As things differed slightly to @rlesko's case, I'll let you know how it went for me so you've another data point. Before heading to the store, I got a photocopy taken of my passport details page, and of the visa page, and ensured I had a recent-ish passport photo. What I didn't have was anything official about where I was staying, or my home address. This proved to be somewhat tricky.

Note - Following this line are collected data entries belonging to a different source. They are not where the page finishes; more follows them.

# Estimates from a network trained on simulations for known or invented materials (not first-principles results)

Compound, Symmetry, System, Theory, Remark, Result
Sc3Ni3Si, C2/m, -, ML-DFT (r2SCAN), -, estimated band gap 0.00 eV
Zr2Ta2O9, Pmmn, (110) facet, ML-DFT (r2SCAN), -, surface energy 0.92 J/m2
glassy (SiO2)0.508(TiO2)0.411(Al2O3)0.081, -, -, ML-DFT (r2SCAN), a learned potential made the glass, formation energy -2.97 eV/atom
YMg3BeB15, Pm, "neutral B vacancy, B-rich", ML-DFT (r2SCAN), -, defect formation energy 2.64 eV
C12H15Cl3NO5P, P21, -, ML-r2SCAN+rVV10, -, hole mass 12.8 m_e
amorphous Ta83Hf8Zr9 oxide, -, -, ML-r2SCAN+rVV10, a learned potential made the glass, formation energy -3.12 eV/atom
C8H20BiCuI5N, P-1, -, ML-hybrid DFT (HSE06), -, energy of formation -0.24 eV/atom
Sr2ScHO3, P4/nmm, -, ML-DFT (r2SCAN), -, shear modulus 53 GPa
Zn3Ta on amorphous HfO2, -, -, ML-DFT (r2SCAN), a learned potential made the glass, unrelaxed work of separation 1.18 J/m²
Pb(111) on LaScO3(100) (orthorhombic perovskite structure), -, -, ML-r2SCAN+rVV10 with HSE06 band edges, -, electron barrier 2.36 eV
"interface of In0.75Al0.25As0.625P0.375 with In0.4375Al0.5625As0.875Sb0.125, (001) orientation, at the in-plane lattice constant of GaAs", -, -, ML-HSE06 + SOC, this method failed a lab check, hole barrier from the first layer into the second -0.20 eV
P4mm BaTiO3(210) on I4/m Ba2CaWO6(112), -, -, ML-r2SCAN+rVV10 with HSE06 band edges, -, valence offset (film less substrate) 0.72 eV
Zn3In3CuNiPd8, P4mm, -, ML-DFT (r2SCAN), -, estimated band gap 0.00 eV
Ba7Nb4MoO20, P3m1, (01-11) surface, ML-RPBE, -, adsorption energy of H by RPBE 0.06 eV
single-layer arsenene contacted by Pd(111), -, -, ML-r2SCAN+rVV10 with HSE06 band edges, this method failed a lab check, electron barrier 0.99 eV
I4/mmm TiH2(112) grown on P6/mmm LaZn5(10-10), -, -, ML-r2SCAN+rVV10, this method failed a lab check, work of separation 2.22 J/m²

Predictions of a model fitted to DFT for possibly hypothetical materials (not simulated directly):

Crystal & Symmetry & System & Theory & Remark & Result \\
\hline
copper(100)/monolayer tungsten disulfide contact & - & - & ML-r²SCAN+rVV10 with HSE06 band edges & this method failed a lab check & Φ_Bn 0.64 eV \\
vanadium diselenide/monolayer α-In2Se3 (tetrahedral indium down) contact & - & - & ML-r²SCAN+rVV10 with HSE06 band edges & this method failed a lab check & Φ_Bn 1.12 eV \\
Na3Cd3OsO8 & R-3m & (01-15) surface plane & ML-r²SCAN & - & E_vac − E_F 4.12 eV \\
GaZr6C3 & P21/m & (100) surface plane & ML-GGA-PBEsol & - & E_vac − E_F 3.86 eV \\
magnesium(0001)/ditungsten carbide (111) (ζ-Fe2N structure) stack & - & - & ML-r²SCAN+rVV10 & this method failed a lab check & work of interfacial separation per unit area 2.49 J/m² \\
a-HfCaSiOxNy (Hf:Ca:Si = 85:10:5, O:N = 56:44) & - & - & ML-r²SCAN+rVV10 & a learned potential made the glass & formation energy E_f -2.76 eV per atom \\
Hf3GeO & Pm & - & ML-r²SCAN & - & room-temperature resistivity 45.5 uOhm cm \\
strontium orthostannate & I4/mmm & lithium incorporated on the strontium sublattice, in the growth that favours it most & ML-r²SCAN with HSE06 band edges & further charges may be stable & defect formation energy at mid-gap 1.06 eV \\
a-Sn0.54Ti0.46O2 & - & - & ML-r²SCAN+rVV10 & a learned potential made the glass & formation energy E_f -2.48 eV per atom \\
C4H7OBr & P-1 & - & ML-r²SCAN+rVV10 & - & m_h 6.1 mₑ \\
W & Im-3m & dilute Ni solute & ML-r²SCAN & - & enthalpy of solution from the pure element 1.28 eV \\
Ba2ZrO3F2 & Pnma & (001) surface, from the bulk band edges & ML-r²SCAN & - & VBM depth below vacuum 4.58 eV \\
Y6In4N7 & P-4m2 & - & ML-r²SCAN & - & room-temperature resistivity 28.8 uOhm cm \\
NbSiH & P-6m2 & (20-21) surface plane & ML-r²SCAN & - & surface formation energy 2.10 J/m² \\
YCu3Sc2S6 & P2/m & at 300 K & ML-r²SCAN+rVV10 & - & lattice contribution to thermal conductivity in the isotopically pure limit 1.67 W m-1 K-1 \\
Ti3C2Cu & Immm & (011) surface plane & ML-r²SCAN & - & surface formation energy 2.24 J/m² \\
a-As16Se16Te16Zn52 & - & - & ML-r²SCAN+rVV10 & a learned potential made the glass & density (d) 5.31 g/cm3 \\
Cu2ZnGe2 & P3m1 & - & ML-r²SCAN & - & room-temperature resistivity 14.0 uOhm cm \\
Rh3Zn on amorphous SiO2 & - & - & ML-r²SCAN & a learned potential made the glass & unrelaxed interfacial separation energy per unit area 0.51 J/m² \\
Mg5Cu4Ag & P4/mmm & - & ML-r²SCAN & - & predicted bandgap energy 0.00 eV \\
cubic lead titanate (110) grown on orthorhombic CsS(011) & - & - & ML-r²SCAN+rVV10 with HSE06 band edges & - & E_v(PbTiO3) - E_v(CsS) -1.02 eV \\
amorphous Al57Mg30La9Si4 oxide & - & - & ML-r²SCAN & a learned potential made the glass & predicted energy gap including band tails 3.94 eV \\
BaHfAl2Au4 & Immm & - & ML-r²SCAN & - & shear elastic modulus 30.6 GPa \\
amorphous Si17Sb26Ge14Se32Te11 & - & - & ML-r²SCAN+D3 & a learned potential made the glass & energy of formation -0.07 eV per atom \\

When I got to the shop (a small independent Airtel dealer), the owner was a little reluctant to sell me a prepaid simcard, as he though it'd be a lot of work and I wouldn't have the documents needed, but with the help of the taxi driver I convinced him I had all the required copies and originals, so he relented. He checked the copies and the originals, then we hit a snag. He wanted my home address from my passport, but a UK passport doesn't have your home address in it. I offered my driving license, but that wasn't what he was expecting. The passport did have the emergency contact details for my family in it, so the eventual solution was to nip a few doors down, photocopy that page too, and then put my parents address from the contact details on the application form... I think it would've been easier with a photocopy of my driving license to start with perhaps, or maybe a letter from the hotel confirming I was staying there so I could have used that address as the home address. Putting the hotel address down as the current address wasn't a problem, and that bit wasn't checked.
Having got the copies in order, there was a form to be filled out, with some confusion as my passport doesn't have my father's name on it, which was a required field, and the addresses weren't in the right format. Eventually got that sorted, signed the form and copies, and the SIM activated quickly. Got a hard sell on the amount to top up, basically wasn't allowed to go for the cheaper ones, but nothing too unusual there as a foreigner. The shop owner ensured I could make a call and the topup had worked before I left, then added 2G internet for me by text a little later. It all works, and I can text, call, and I'm posting this on 2G!
During all this, people were coming in and topping up their phones, which involved saying their number, it was typed into a phone, they checked, text came through to them and the shop owner, then they paid and were gone. Seemed quick enough! But did delay the sim card buying a bit as we kept stopping so that topups could be quickly sold.